- **Work item**: In the material below, find the line that contains "[r2SCAN meta-GGA] (111)" and the line that contains "[r2SCAN meta-GGA] BaCa6O(PO4)4", then write out exactly those two lines and everything between them.

- **The input**:
----------------------------------------
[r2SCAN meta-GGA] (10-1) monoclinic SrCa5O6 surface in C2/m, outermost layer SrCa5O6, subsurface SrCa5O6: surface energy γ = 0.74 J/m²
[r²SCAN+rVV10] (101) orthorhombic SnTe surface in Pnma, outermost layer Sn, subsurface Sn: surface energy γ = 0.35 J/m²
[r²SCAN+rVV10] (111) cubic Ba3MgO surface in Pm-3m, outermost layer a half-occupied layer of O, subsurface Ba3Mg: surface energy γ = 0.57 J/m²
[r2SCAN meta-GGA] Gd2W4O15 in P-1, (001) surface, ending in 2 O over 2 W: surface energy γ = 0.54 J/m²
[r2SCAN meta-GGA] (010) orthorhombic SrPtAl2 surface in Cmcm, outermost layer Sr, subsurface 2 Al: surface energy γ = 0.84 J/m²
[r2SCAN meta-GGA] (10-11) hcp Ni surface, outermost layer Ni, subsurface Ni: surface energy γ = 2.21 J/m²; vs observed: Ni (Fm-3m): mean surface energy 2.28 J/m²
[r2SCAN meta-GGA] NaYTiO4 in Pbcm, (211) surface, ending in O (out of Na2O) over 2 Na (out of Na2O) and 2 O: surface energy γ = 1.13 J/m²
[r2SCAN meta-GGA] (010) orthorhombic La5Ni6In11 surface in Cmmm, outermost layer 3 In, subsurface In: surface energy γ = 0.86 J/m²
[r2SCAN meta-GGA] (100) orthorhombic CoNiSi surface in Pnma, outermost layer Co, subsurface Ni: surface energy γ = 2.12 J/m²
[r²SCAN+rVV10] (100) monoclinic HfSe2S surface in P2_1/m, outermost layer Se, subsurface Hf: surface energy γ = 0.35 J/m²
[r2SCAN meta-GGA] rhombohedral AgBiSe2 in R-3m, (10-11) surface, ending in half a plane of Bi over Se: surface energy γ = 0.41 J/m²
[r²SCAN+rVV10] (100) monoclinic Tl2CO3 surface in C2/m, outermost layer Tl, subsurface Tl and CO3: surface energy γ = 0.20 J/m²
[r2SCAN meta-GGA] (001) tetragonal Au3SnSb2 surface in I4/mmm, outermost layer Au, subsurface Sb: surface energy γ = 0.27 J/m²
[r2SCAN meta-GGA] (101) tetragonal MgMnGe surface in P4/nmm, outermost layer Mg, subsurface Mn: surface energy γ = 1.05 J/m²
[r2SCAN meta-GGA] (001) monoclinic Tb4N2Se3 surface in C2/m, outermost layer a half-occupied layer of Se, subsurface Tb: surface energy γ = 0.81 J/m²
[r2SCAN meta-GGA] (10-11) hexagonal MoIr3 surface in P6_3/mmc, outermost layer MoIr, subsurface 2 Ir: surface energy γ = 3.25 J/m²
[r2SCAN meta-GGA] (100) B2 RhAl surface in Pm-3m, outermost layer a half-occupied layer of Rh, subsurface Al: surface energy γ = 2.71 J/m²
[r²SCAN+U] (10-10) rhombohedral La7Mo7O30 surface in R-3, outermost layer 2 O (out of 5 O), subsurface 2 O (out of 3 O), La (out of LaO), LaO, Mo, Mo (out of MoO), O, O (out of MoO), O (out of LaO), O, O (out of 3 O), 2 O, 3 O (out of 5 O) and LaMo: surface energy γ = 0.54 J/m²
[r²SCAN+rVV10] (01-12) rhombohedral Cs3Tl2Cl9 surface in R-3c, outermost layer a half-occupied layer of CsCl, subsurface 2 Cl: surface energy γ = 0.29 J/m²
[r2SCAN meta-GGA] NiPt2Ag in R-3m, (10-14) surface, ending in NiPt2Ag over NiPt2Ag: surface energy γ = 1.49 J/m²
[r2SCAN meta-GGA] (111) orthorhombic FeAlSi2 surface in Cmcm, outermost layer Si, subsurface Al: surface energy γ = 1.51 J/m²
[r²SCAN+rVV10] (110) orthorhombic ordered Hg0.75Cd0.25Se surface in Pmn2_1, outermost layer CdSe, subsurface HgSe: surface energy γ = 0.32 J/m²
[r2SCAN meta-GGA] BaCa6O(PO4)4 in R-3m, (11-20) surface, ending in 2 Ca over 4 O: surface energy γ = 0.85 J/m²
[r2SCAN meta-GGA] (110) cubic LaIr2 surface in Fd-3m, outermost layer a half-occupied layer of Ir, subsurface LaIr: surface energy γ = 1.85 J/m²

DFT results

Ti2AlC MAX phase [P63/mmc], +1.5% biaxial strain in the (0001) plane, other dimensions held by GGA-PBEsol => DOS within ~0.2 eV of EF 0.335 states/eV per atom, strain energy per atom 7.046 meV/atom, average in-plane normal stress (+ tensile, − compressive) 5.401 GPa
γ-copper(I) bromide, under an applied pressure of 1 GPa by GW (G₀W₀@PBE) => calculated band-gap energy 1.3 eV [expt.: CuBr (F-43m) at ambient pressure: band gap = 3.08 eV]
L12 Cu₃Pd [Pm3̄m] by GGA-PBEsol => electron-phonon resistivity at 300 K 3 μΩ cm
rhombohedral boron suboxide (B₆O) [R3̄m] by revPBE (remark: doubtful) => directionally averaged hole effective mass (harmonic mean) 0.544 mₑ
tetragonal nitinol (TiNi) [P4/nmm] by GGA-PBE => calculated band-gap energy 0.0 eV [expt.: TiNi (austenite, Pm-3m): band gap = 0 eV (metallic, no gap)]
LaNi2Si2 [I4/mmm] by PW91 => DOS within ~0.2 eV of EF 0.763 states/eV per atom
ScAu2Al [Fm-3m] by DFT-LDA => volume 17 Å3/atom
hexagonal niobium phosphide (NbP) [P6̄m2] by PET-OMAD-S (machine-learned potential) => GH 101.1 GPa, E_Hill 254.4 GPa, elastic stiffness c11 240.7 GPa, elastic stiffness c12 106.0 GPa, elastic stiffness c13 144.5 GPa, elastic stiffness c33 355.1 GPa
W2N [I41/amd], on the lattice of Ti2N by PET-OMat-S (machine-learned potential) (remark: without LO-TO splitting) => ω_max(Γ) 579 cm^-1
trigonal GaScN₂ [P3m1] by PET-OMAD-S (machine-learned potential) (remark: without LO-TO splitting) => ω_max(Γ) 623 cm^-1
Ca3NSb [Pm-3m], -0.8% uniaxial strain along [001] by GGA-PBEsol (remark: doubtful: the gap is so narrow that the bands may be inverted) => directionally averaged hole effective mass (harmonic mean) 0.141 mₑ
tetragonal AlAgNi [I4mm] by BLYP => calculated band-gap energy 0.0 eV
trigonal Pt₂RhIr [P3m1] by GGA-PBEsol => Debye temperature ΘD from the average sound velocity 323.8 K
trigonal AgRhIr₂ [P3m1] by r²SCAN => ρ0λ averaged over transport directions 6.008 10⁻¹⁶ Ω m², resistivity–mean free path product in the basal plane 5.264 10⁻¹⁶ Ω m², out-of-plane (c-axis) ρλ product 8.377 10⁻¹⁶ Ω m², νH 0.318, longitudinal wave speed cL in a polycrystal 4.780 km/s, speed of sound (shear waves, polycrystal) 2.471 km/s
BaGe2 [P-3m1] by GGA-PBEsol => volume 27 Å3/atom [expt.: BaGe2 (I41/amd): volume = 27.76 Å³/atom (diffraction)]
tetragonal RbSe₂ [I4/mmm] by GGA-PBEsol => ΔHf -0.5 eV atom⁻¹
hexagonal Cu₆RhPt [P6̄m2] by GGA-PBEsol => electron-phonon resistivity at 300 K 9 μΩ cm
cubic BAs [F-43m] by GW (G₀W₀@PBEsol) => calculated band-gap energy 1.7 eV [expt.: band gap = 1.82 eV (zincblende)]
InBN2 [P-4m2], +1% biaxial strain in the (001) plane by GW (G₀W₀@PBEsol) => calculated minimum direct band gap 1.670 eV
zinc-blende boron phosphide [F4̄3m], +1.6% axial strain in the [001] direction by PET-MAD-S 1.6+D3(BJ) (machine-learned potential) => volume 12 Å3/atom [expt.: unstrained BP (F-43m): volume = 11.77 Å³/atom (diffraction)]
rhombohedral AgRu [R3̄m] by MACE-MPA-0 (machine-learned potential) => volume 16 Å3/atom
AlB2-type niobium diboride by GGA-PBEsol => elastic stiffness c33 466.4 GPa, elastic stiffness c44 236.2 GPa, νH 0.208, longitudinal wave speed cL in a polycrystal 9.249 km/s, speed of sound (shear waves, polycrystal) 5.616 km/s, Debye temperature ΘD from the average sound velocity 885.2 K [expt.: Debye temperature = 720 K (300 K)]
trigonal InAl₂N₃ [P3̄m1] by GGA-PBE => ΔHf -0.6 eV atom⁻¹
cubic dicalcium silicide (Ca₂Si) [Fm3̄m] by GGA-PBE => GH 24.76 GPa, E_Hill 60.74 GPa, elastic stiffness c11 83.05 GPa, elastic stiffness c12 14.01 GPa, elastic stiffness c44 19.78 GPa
----------------------------------------
- **The answer**:
[r2SCAN meta-GGA] (111) orthorhombic FeAlSi2 surface in Cmcm, outermost layer Si, subsurface Al: surface energy γ = 1.51 J/m²
[r²SCAN+rVV10] (110) orthorhombic ordered Hg0.75Cd0.25Se surface in Pmn2_1, outermost layer CdSe, subsurface HgSe: surface energy γ = 0.32 J/m²
[r2SCAN meta-GGA] BaCa6O(PO4)4 in R-3m, (11-20) surface, ending in 2 Ca over 4 O: surface energy γ = 0.85 J/m²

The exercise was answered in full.